So, for the last two weeks, my husband and I have been in England. We went over because Brian had a wedding that he shot, but it was so much more than just a working vacation. It didn't even feel like we went there for a wedding. That part of it went so fast and seemed so insignificant in the light of everything else that we did.
Not that it was a bad wedding, not that he didn't get lots of good shots, it's just that last time we were there we were so close to Simon and Lottie that it really was about the wedding, and then we went home right afterward, whereas this time, we had a week before and a week after to just enjoy ourselves and meet new people and see new places. It was absolutely amazing! We went to London, Dorking, Cardiff, Taunton, Exeter, Wellington, Lynton and Lynmouth, the Quintox, Hawk something Reservoir, and Bath. It truly was an amazing experience!

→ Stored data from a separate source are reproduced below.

DFT results

v2-sregTM gives Mn substituting for Ni in NbNi2 (space group Fd-3m) (1 in 16) an electronic DOS in a window of about ±0.4 eV centered on the Fermi energy of 1.270 states/eV per atom, a near-E_F spin polarization of 4.11 %, a net magnetic moment of the simulation cell (spin only) of 9.849 μB and a maximum atom-resolved spin moment of 2.425 μB.
PBEsol predicts that Pd substituting for Al (Pd_Al) in manganese aluminum (MnAl) (space group Pm3̄m, no. 221) (1 in 16) has an electronic DOS in a window of about ±0.4 eV centered on the Fermi energy of 1.010 states/eV per atom, a near-E_F spin polarization of -64.67 %, a net magnetic moment of the simulation cell (spin only) of 31.54 μB and a maximum atom-resolved spin moment of 2.000 μB.
HSE12s gives Cd substituting for Al (site 2 of 3) in Y2MnPt3Al4 (space group C222) (1 in 12) an electronic DOS in a window of about ±0.4 eV centered on the Fermi energy of 0.490 states/eV per atom, a near-E_F spin polarization of -3.28 %, a net magnetic moment of the simulation cell (spin only) of 11.85 μB and a maximum atom-resolved spin moment of 4.348 μB.
M11-L predicts that neutral B at an interstitial site (Bᵢ) in TiCuAl₆ (space group P4/mmm, no. 123) (32-atom cell) has an electronic DOS in a window of about ±0.4 eV centered on the Fermi energy of 0.484 states/eV per atom.
r2SCAN predicts that a neutral Sr vacancy (V_Sr) in ordered Sr₀.₅Ca₀.₅ZnSi (space group P3̄m1, no. 164) (24-atom cell) has an electronic DOS in a window of about ±0.4 eV centered on the Fermi energy of 0.388 states/eV per atom.
HISS predicts that neutral Ga on the Bi site (Ga_Bi) in SrGaBi (space group Pnma, no. 62) (24-atom cell) has an electronic DOS in a window of about ±0.4 eV centered on the Fermi energy of 0.192 states/eV per atom.
optB88-vdW predicts that Ta₄SnC₂As (space group P6̄m2, no. 187) has an electronic DOS in a window of about ±0.4 eV centered on the Fermi energy of 0.392 states/eV per atom.
r2SCAN predicts that VNbMo₂O₁₀ (space group P4mm, no. 99) has an electronic DOS in a window of about ±0.4 eV centered on the Fermi energy of 0.256 states/eV per atom, a near-E_F spin polarization of -10.57 % and a maximum atom-resolved spin moment of 0.652 μB.
vdW-DF2 gives a neutral Zn vacancy (V_Zn) (site 1 of 3) in La₂AgZn₄Ge₃ (space group P4̄m2, no. 115) (30-atom cell) an electronic DOS in a window of about ±0.4 eV centered on the Fermi energy of 0.358 states/eV per atom.
LDA gives L21 Ni₂CuSb an electronic DOS in a window of about ±0.4 eV centered on the Fermi energy of 0.523 states/eV per atom.
PBEsol gives a neutral Ti vacancy (V_Ti) (next to 9 Al and 3 Ti) in Ti₄NbAl₅ (space group Cm, no. 8) (30-atom cell) an electronic DOS in a window of about ±0.4 eV centered on the Fermi energy of 0.802 states/eV per atom.
r2SCAN predicts that Mo substituting for Mn (Mo_Mn) in YMnGe (space group Pnma, no. 62) (1 in 8) has an electronic DOS in a window of about ±0.4 eV centered on the Fermi energy of 0.600 states/eV per atom, a near-E_F spin polarization of -5.45 %, a net magnetic moment of the simulation cell (spin only) of 3.262 μB and a maximum atom-resolved spin moment of 3.679 μB.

Computed values

| Compound | Symmetry | Method | Remark | Result |
|---|---|---|---|---|
| Al3AsSe3 | R3m | GGA-PBEsol | doubtful | density of states N(E) averaged over approximately EF ± 0.2 eV 0.428 states/eV per atom |
| tantalum lead sulfide (TaPbS2) | P6_3/mmc, hexagonal | r²SCAN | without LO-TO splitting | highest optical phonon frequency at Γ 391 cm⁻¹ |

I miss my girls, though. They've been in Atlanta for the last 2 weeks. I really miss them. I'm going to go get them in just a few minutes. Did I mention that I miss them? Harmony is saying words and Sommer is fully potty trained. They are growing up so fast, and I feel like I'm missing it. Soon I will see them, though. I'm pumping right now, hoping to get my milk back up from where I let it get down so that we could go out during the day and not have to worry about lugging the pump around. Hopefully that helps.
I need to unpack so badly. I did the laundry that was left over. I was hoping to unpack and put away the dirty clothes, but I walked to Starbucks instead. That was good, though. I'm glad that I did it. I feel like I needed the exercise and I needed the time to just think and dream and pray. So much of my mind is still on England. I'm trying really hard not to fall into the trap of trying to go back. It was a great trip. We made so many friends. But now we're back here. We're where God has us right now. I need to be content. God will provide everything that we need.
12I know what it is to be in need, and I know what it is to have plenty. I have learned the secret of being content in any and every situation, whether well fed or hungry, whether living in plenty or in want. 13I can do everything through him who gives me strength.